§ **Task to carry out**:
Each line of the data should be transcribed exactly as given.

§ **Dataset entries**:

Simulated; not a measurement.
{"formula": "La3NiGa3", "space_group": "C2/m", "property": "Bader charges", "method": {"name": "r²SCAN, with Bader's analysis of the density", "program": "our DFT code", "known_error": "In our tests on over 100 crystals, our DFT code's and VASP's mean charges of an element differed by 0.01 e in the median, and by about 0.3 e at most, in perchlorates, where our DFT code's match a calculation with all the electrons."}, "notes": ["Sites are numbered by element in the order of the structure's list, and are given only where an element's atoms differ by 0.05 e or more.", "A Bader charge is not an oxidation state: in a salt it's usually smaller, and in an alloy it also counts how the atoms share the space.", "Our own script averages the atoms' charges, and gives any maximum of the density on a bond between two like atoms of a non-metal or metalloid to those atoms.", "Electrons between the atoms, as in an electride, count as an atom's unless the density has a maximum there."], "values": {"mean_charges_e": {"La": 1.27, "Ni": -0.87, "Ga": -0.97}, "charges_of_unlike_sites_e": {"La1": 1.3, "La2": 1.24, "La3": 1.26, "Ga1": -0.51, "Ga2": -1.23, "Ga3": -1.19}, "mean_basin_volumes_Å3": {"La": 25.5, "Ni": 19.3, "Ga": 25.6}}, "structure": {"cell": {"a": 11.415, "b": 4.383, "c": 14.589, "beta": 108.75}, "sites": [["La", "4i", 0.0263, 0, 0.3903], ["La", "4i", 0.1078, 0, 0.9174], ["La", "4i", 0.2392, 0, 0.2364], ["Ni", "4i", 0.2621, 0, 0.6086], ["Ga", "4i", 0.3247, 0, 0.46], ["Ga", "4i", 0.4005, 0, 0.9254], ["Ga", "4i", 0.4577, 0, 0.7611]], "relaxed_in": "r²SCAN", "starting_structure": "a calculated one from the Alexandria database"}, "ground_state": {"method": "r²SCAN", "program": "our DFT code", "energy_above_hull_meV_per_atom": 58, "magnetic_order": "none"}, "run_times": {"this_property": ["Our DFT code, r²SCAN single point with Bader charges (14 atoms, 288 k-points): 33 s on 16 vCPUs (AMD EPYC)."]}}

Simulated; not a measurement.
{"formula": "Ti4C", "space_group": "R-3m", "property": "Bader charges", "method": {"name": "r²SCAN, with Bader's analysis of the density", "program": "our DFT code", "known_error": "In our tests on over 100 crystals, our DFT code's and VASP's mean charges of an element differed by 0.01 e in the median, and by about 0.3 e at most, in perchlorates, where our DFT code's match a calculation with all the electrons."}, "notes": ["Sites are numbered by element in the order of the structure's list, and are given only where an element's atoms differ by 0.05 e or more.", "A Bader charge is not an oxidation state: in a salt it's usually smaller, and in an alloy it also counts how the atoms share the space.", "Our own script averages the atoms' charges, and gives any maximum of the density on a bond between two like atoms of a non-metal or metalloid to those atoms.", "Electrons between the atoms, as in an electride, count as an atom's unless the density has a maximum there."], "caution": "The crystal's structure or ground state is in some doubt; see the notes after the results.", "values": {"mean_charges_e": {"Ti": 0.51, "C": -2.05}, "charges_of_unlike_sites_e": {"Ti1": -0.14, "Ti2": 1.17}, "mean_basin_volumes_Å3": {"Ti": 15.7, "C": 12.8}}, "structure": {"cell": {"a": 3.009, "c": 28.856}, "sites": [["Ti", "6c", 0, 0, 0.2057], ["Ti", "6c", 0, 0, 0.3744], ["C", "3a", 0, 0, 0]], "relaxed_in": "r²SCAN", "starting_structure": "a calculated one from the Alexandria database"}, "ground_state": {"method": "r²SCAN", "program": "our DFT code", "energy_above_hull_meV_per_atom": 80, "magnetic_order": "antiferromagnetic"}, "notes_on_the_results": {"notes": ["The remaining notes are on the crystal's structure and ground state.", "The crystal's relaxation began in space group C2/m with 5 atoms in the primitive cell, and ended within 0.03 Å of the higher symmetry of space group R-3m.", "DFT often gives a metal weak moments that the real one lacks, so this one's may not be real.", "In its magnetic order, a distortion strains the crystal by up to 0.3%, which is averaged out in the structure that is given."]}, "run_times": {"this_property": ["Our DFT code, r²SCAN single point with Bader charges (10 atoms, 640 k-points, spin-polarised): 54 s on 16 vCPUs (AMD EPYC)."]}}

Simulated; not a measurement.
{"formula": "La2MgZrO6", "space_group": "P2_1/c", "property": "electric field gradients and quadrupole couplings", "method": {"name": "r²SCAN", "program": "dft", "known_error": "In our tests on 74 crystals, 83 quadrupole couplings of various elements lay typically 10% from the measured ones, and within 25% four times in five, though small ones can be far off."}, "notes": ["The gradients are for atoms at rest. Vzz is the tensor's principal value of largest size. A coupling is the size of eQVzz/h, for the isotope's tabulated quadrupole moment Q (Stone, IAEA, INDC(NDS)-0833, 2021). A site's number counts its element's sites in the structure's order.", "The remaining notes are on the crystal's structure and ground state.", "The gap in r²SCAN is typically 20 to 30% too narrow, by our tests."], "caution": "Some of these results are doubtful; see the notes after them.", "structure": {"cell": {"a": 5.671, "b": 5.784, "c": 9.856, "beta": 124.85}, "sites": [["La", "4e", 0.2377, 0.0435, 0.7488], ["Mg", "2a", 0, 0, 0], ["Zr", "2d", 0.5, 0, 0.5], ["O", "4e", 0.1548, 0.2035, 0.4498], ["O", "4e", 0.2432, 0.7061, 0.4471], ["O", "4e", 0.348, 0.0315, 0.2507]], "relaxed_in": "r²SCAN", "starting_structure": "a calculated one from the Alexandria database"}, "values": {"sites": {"La": {"Vzz_1e21_V_per_m2": -12.7, "asymmetry": 0.14, "Vzz_axis": "at 52° to its shortest bond (to O)", "isotope": "139La", "quadrupole_coupling_size_MHz": 63.0, "highest_NQR_line_MHz": 13.5}, "Mg": {"Vzz_1e21_V_per_m2": 0.177, "asymmetry": 0.93, "isotope": "25Mg", "quadrupole_coupling_size_MHz": 0.853, "highest_NQR_line_MHz": 0.228}, "Zr": {"Vzz_1e21_V_per_m2": -1.88, "asymmetry": 0.9, "isotope": "91Zr", "quadrupole_coupling_size_MHz": 8.01, "highest_NQR_line_MHz": 2.15}, "O1": {"Vzz_1e21_V_per_m2": 2.1, "asymmetry": 0.51, "isotope": "17O", "quadrupole_coupling_size_MHz": 1.3, "highest_NQR_line_MHz": 0.373}, "O2": {"Vzz_1e21_V_per_m2": 1.96, "asymmetry": 0.27, "isotope": "17O", "quadrupole_coupling_size_MHz": 1.22, "highest_NQR_line_MHz": 0.36}, "O3": {"Vzz_1e21_V_per_m2": 1.09, "asymmetry": 0.98, "isotope": "17O", "quadrupole_coupling_size_MHz": 0.678, "highest_NQR_line_MHz": 0.18}}}, "ground_state": {"method": "r²SCAN", "program": "dft", "energy_above_hull_meV_per_atom": 4, "magnetic_order": "none"}, "notes_on_the_results": {"notes": ["Among the atoms of La, Vzz lies along 2 different directions.", "Where the asymmetry is near 1, Vzz's sign and axis say little."]}, "run_times": {"this_property": ["r²SCAN single point with electric field gradients (20 atoms, 150 k-points): 10 s on 16 vCPUs (AMD EPYC)."]}}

§ **Exercise answer**:
Simulated; not a measurement.
{"formula": "La3NiGa3", "space_group": "C2/m", "property": "Bader charges", "method": {"name": "r²SCAN, with Bader's analysis of the density", "program": "our DFT code", "known_error": "In our tests on over 100 crystals, our DFT code's and VASP's mean charges of an element differed by 0.01 e in the median, and by about 0.3 e at most, in perchlorates, where our DFT code's match a calculation with all the electrons."}, "notes": ["Sites are numbered by element in the order of the structure's list, and are given only where an element's atoms differ by 0.05 e or more.", "A Bader charge is not an oxidation state: in a salt it's usually smaller, and in an alloy it also counts how the atoms share the space.", "Our own script averages the atoms' charges, and gives any maximum of the density on a bond between two like atoms of a non-metal or metalloid to those atoms.", "Electrons between the atoms, as in an electride, count as an atom's unless the density has a maximum there."], "values": {"mean_charges_e": {"La": 1.27, "Ni": -0.87, "Ga": -0.97}, "charges_of_unlike_sites_e": {"La1": 1.3, "La2": 1.24, "La3": 1.26, "Ga1": -0.51, "Ga2": -1.23, "Ga3": -1.19}, "mean_basin_volumes_Å3": {"La": 25.5, "Ni": 19.3, "Ga": 25.6}}, "structure": {"cell": {"a": 11.415, "b": 4.383, "c": 14.589, "beta": 108.75}, "sites": [["La", "4i", 0.0263, 0, 0.3903], ["La", "4i", 0.1078, 0, 0.9174], ["La", "4i", 0.2392, 0, 0.2364], ["Ni", "4i", 0.2621, 0, 0.6086], ["Ga", "4i", 0.3247, 0, 0.46], ["Ga", "4i", 0.4005, 0, 0.9254], ["Ga", "4i", 0.4577, 0, 0.7611]], "relaxed_in": "r²SCAN", "starting_structure": "a calculated one from the Alexandria database"}, "ground_state": {"method": "r²SCAN", "program": "our DFT code", "energy_above_hull_meV_per_atom": 58, "magnetic_order": "none"}, "run_times": {"this_property": ["Our DFT code, r²SCAN single point with Bader charges (14 atoms, 288 k-points): 33 s on 16 vCPUs (AMD EPYC)."]}}

Simulated; not a measurement.
{"formula": "Ti4C", "space_group": "R-3m", "property": "Bader charges", "method": {"name": "r²SCAN, with Bader's analysis of the density", "program": "our DFT code", "known_error": "In our tests on over 100 crystals, our DFT code's and VASP's mean charges of an element differed by 0.01 e in the median, and by about 0.3 e at most, in perchlorates, where our DFT code's match a calculation with all the electrons."}, "notes": ["Sites are numbered by element in the order of the structure's list, and are given only where an element's atoms differ by 0.05 e or more.", "A Bader charge is not an oxidation state: in a salt it's usually smaller, and in an alloy it also counts how the atoms share the space.", "Our own script averages the atoms' charges, and gives any maximum of the density on a bond between two like atoms of a non-metal or metalloid to those atoms.", "Electrons between the atoms, as in an electride, count as an atom's unless the density has a maximum there."], "caution": "The crystal's structure or ground state is in some doubt; see the notes after the results.", "values": {"mean_charges_e": {"Ti": 0.51, "C": -2.05}, "charges_of_unlike_sites_e": {"Ti1": -0.14, "Ti2": 1.17}, "mean_basin_volumes_Å3": {"Ti": 15.7, "C": 12.8}}, "structure": {"cell": {"a": 3.009, "c": 28.856}, "sites": [["Ti", "6c", 0, 0, 0.2057], ["Ti", "6c", 0, 0, 0.3744], ["C", "3a", 0, 0, 0]], "relaxed_in": "r²SCAN", "starting_structure": "a calculated one from the Alexandria database"}, "ground_state": {"method": "r²SCAN", "program": "our DFT code", "energy_above_hull_meV_per_atom": 80, "magnetic_order": "antiferromagnetic"}, "notes_on_the_results": {"notes": ["The remaining notes are on the crystal's structure and ground state.", "The crystal's relaxation began in space group C2/m with 5 atoms in the primitive cell, and ended within 0.03 Å of the higher symmetry of space group R-3m.", "DFT often gives a metal weak moments that the real one lacks, so this one's may not be real.", "In its magnetic order, a distortion strains the crystal by up to 0.3%, which is averaged out in the structure that is given."]}, "run_times": {"this_property": ["Our DFT code, r²SCAN single point with Bader charges (10 atoms, 640 k-points, spin-polarised): 54 s on 16 vCPUs (AMD EPYC)."]}}

Simulated; not a measurement.
{"formula": "La2MgZrO6", "space_group": "P2_1/c", "property": "electric field gradients and quadrupole couplings", "method": {"name": "r²SCAN", "program": "dft", "known_error": "In our tests on 74 crystals, 83 quadrupole couplings of various elements lay typically 10% from the measured ones, and within 25% four times in five, though small ones can be far off."}, "notes": ["The gradients are for atoms at rest. Vzz is the tensor's principal value of largest size. A coupling is the size of eQVzz/h, for the isotope's tabulated quadrupole moment Q (Stone, IAEA, INDC(NDS)-0833, 2021). A site's number counts its element's sites in the structure's order.", "The remaining notes are on the crystal's structure and ground state.", "The gap in r²SCAN is typically 20 to 30% too narrow, by our tests."], "caution": "Some of these results are doubtful; see the notes after them.", "structure": {"cell": {"a": 5.671, "b": 5.784, "c": 9.856, "beta": 124.85}, "sites": [["La", "4e", 0.2377, 0.0435, 0.7488], ["Mg", "2a", 0, 0, 0], ["Zr", "2d", 0.5, 0, 0.5], ["O", "4e", 0.1548, 0.2035, 0.4498], ["O", "4e", 0.2432, 0.7061, 0.4471], ["O", "4e", 0.348, 0.0315, 0.2507]], "relaxed_in": "r²SCAN", "starting_structure": "a calculated one from the Alexandria database"}, "values": {"sites": {"La": {"Vzz_1e21_V_per_m2": -12.7, "asymmetry": 0.14, "Vzz_axis": "at 52° to its shortest bond (to O)", "isotope": "139La", "quadrupole_coupling_size_MHz": 63.0, "highest_NQR_line_MHz": 13.5}, "Mg": {"Vzz_1e21_V_per_m2": 0.177, "asymmetry": 0.93, "isotope": "25Mg", "quadrupole_coupling_size_MHz": 0.853, "highest_NQR_line_MHz": 0.228}, "Zr": {"Vzz_1e21_V_per_m2": -1.88, "asymmetry": 0.9, "isotope": "91Zr", "quadrupole_coupling_size_MHz": 8.01, "highest_NQR_line_MHz": 2.15}, "O1": {"Vzz_1e21_V_per_m2": 2.1, "asymmetry": 0.51, "isotope": "17O", "quadrupole_coupling_size_MHz": 1.3, "highest_NQR_line_MHz": 0.373}, "O2": {"Vzz_1e21_V_per_m2": 1.96, "asymmetry": 0.27, "isotope": "17O", "quadrupole_coupling_size_MHz": 1.22, "highest_NQR_line_MHz": 0.36}, "O3": {"Vzz_1e21_V_per_m2": 1.09, "asymmetry": 0.98, "isotope": "17O", "quadrupole_coupling_size_MHz": 0.678, "highest_NQR_line_MHz": 0.18}}}, "ground_state": {"method": "r²SCAN", "program": "dft", "energy_above_hull_meV_per_atom": 4, "magnetic_order": "none"}, "notes_on_the_results": {"notes": ["Among the atoms of La, Vzz lies along 2 different directions.", "Where the asymmetry is near 1, Vzz's sign and axis say little."]}, "run_times": {"this_property": ["r²SCAN single point with electric field gradients (20 atoms, 150 k-points): 10 s on 16 vCPUs (AMD EPYC)."]}}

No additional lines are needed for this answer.